Today, sad to say, fewer and fewer families continue the Sunday dinner ritual. The plentiful prune ranches that once graced our valley and offered local residence free and bountiful greens have all but disappeared now. The 1960s and 1970s brought microwave cooking to the family kitchen and a full-course dinner is being zapped in shorter time than it takes to swallow down a pre-dinner cocktail. The bright golden-yellow mustard green flowers that once filled our Valley's hillsides and orchards are seen now only in sparse patches along the freeways.
The traditional foods from our past are getting harder and harder to find. My "hunt" for mustard greens, fava beans, and quince takes me to the corner supermarket, where, nine-times-out-of-10, I'll not find them.

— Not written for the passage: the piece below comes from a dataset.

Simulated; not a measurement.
{"formula": "Ca5Mg4", "space_group": "I4/mmm", "property": "relaxed structure and formation energy", "method": {"name": "r²SCAN", "program": "dft", "known_error": "On alloys and other crystals with few anions or none in our tests, it missed measured formation enthalpies by 0.05 eV per atom and volumes by 1.5% on average. Its competing phases and elements may have used any of our builds. Put on one zero, their energies agreed within 0.13 meV per atom in nine of ten, but about one magnetic run in fifty ended in another state."}, "notes": ["A learned potential took the relaxation's first steps, and DFT finished it. No distortion of lower symmetry was looked for, except any that an order of spins or orbitals brings, so the crystal may be unstable against one.", "The hull is built from a list of measured and predicted phases of these elements, in the same method. Most of those were relaxed by a learned potential and then loosely by DFT, which in a few left the potential's cell as it was.", "The states at the Fermi level are averaged over about 0.1 eV.", "A label such as Ca1 counts that element's sites, in the structure's order.", "The formation energy is relative to fcc Ca and hcp Mg."], "values": {"formation_energy_eV_per_atom": -0.011, "energy_above_hull_meV_per_atom": 77, "cohesive_energy_eV_per_atom": 1.93, "band_gap_eV": 0.0, "states_at_fermi_level_per_eV_per_atom": 0.65, "unenhanced_sommerfeld_coefficient_mJ_per_K2_per_mol_of_atoms": 1.52, "density_g_per_cm3": 1.7, "volume_Å3_per_atom": 32.21, "magnetic_order": "none", "dimensions_of_bonding": 3, "is_polar": false, "nearest_neighbours_Å": {"Mg–Mg": 3.14, "Ca–Mg": 3.46, "Ca–Ca": 3.48}, "neighbours": {"Ca1": "8 Ca at 3.66 Å and 4 Mg at 3.70 Å [cuboctahedron]", "Ca2": "6 Mg (2 at 3.46 and 4 at 3.70 Å) and 6 Ca (2 at 3.48, 2 at 3.64 and 2 at 3.66 Å) [cuboctahedron]", "Mg": "5 Mg (1 at 3.14 and 4 at 3.43 Å) and 7 Ca (2 at 3.46 and 5 at 3.70 Å) [cuboctahedron]"}, "lowest_mixture_of_other_formulas": [{"formula": "CaMg2", "space_group": "P6_3/mmc", "share_of_atoms": 0.667, "formation_energy_eV_per_atom": -0.131, "structure_is_from": "the Materials Project"}, {"formula": "Ca", "share_of_atoms": 0.333}], "energy_above_that_mixture_meV_per_atom": 77}, "structure": {"cell": {"a": 10.54, "c": 5.219}, "sites": [["Ca", "2a", 0, 0, 0], ["Ca", "8h", 0.3275, 0.3275, 0], ["Mg", "8i", 0.3511, 0, 0]], "relaxed_in": "r²SCAN", "before_relaxation": {"source": "a calculated one from the Alexandria database", "space_group": "I4/mmm", "cell": {"a": 10.531, "c": 5.227}, "sites": [["Ca", "2a", 0, 0, 0], ["Ca", "8h", 0.3276, 0.3276, 0], ["Mg", "8i", 0.3499, 0, 0]]}}, "notes_on_the_results": {"notes": ["Another structure of this formula, one from Alexandria in space group C2/m, lies 29 meV per atom below the crystal. That structure has a formation energy of −0.040 eV per atom and 33.0 Å³ per atom, and is listed with 9 atoms in its primitive cell. On its own mesh of k-points, that structure's gap is zero in r²SCAN.", "No lower state came from starting with parallel or opposed spins."]}, "run_times": {"relaxation_and_ground_state": ["The learned potential PET-MAD, first guess at the structure, which DFT may not use (9 atoms): 12 s on 4 vCPUs (AMD EPYC).", "r²SCAN single point, 8 runs (9 atoms): from 12 s (160 k-points, light settings) to 41 s (160 k-points, spin-polarised, light settings) on 4 vCPUs (Intel Xeon), summing to 2.9 min.", "r²SCAN single point, 2 runs (18 atoms, 80 k-points, spin-polarised, light settings): 11 to 12 s each on 16 vCPUs (Intel Xeon).", "r²SCAN relaxation (9 atoms, 160 k-points, 5 steps): 5 s on 16 vCPUs (Intel Xeon).", "r²SCAN single point with band energies (9 atoms, 160 k-points, bands at 129 k-points): 9 s on 16 vCPUs (Intel Xeon).", "Together these used 22 vCPU-minutes."]}}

Recently, two longtime friends of mine braved the cold weather and muddy orchards to search out a small patch of mustard greens growing in an open field off the busy highway. My friends generously gifted my household with a lovely bundle of these freshly picked greens.
A pot of water was quickly set to boil. A few minutes later, the mustard greens were tossed into my frying pan with a little olive oil, garlic (of course) and dried red peppers. A loaf of French bread was torn into chunks, glasses of Chianti poured, and as we raised our glasses in a toast, we happily declared: "Salute per cent'anni!"
How comforting to know that good friends, traditional foods, and the flavors of our heritage can still be found -- perhaps not in the same abundance as we once knew them, but still here for us to enjoy, nonetheless.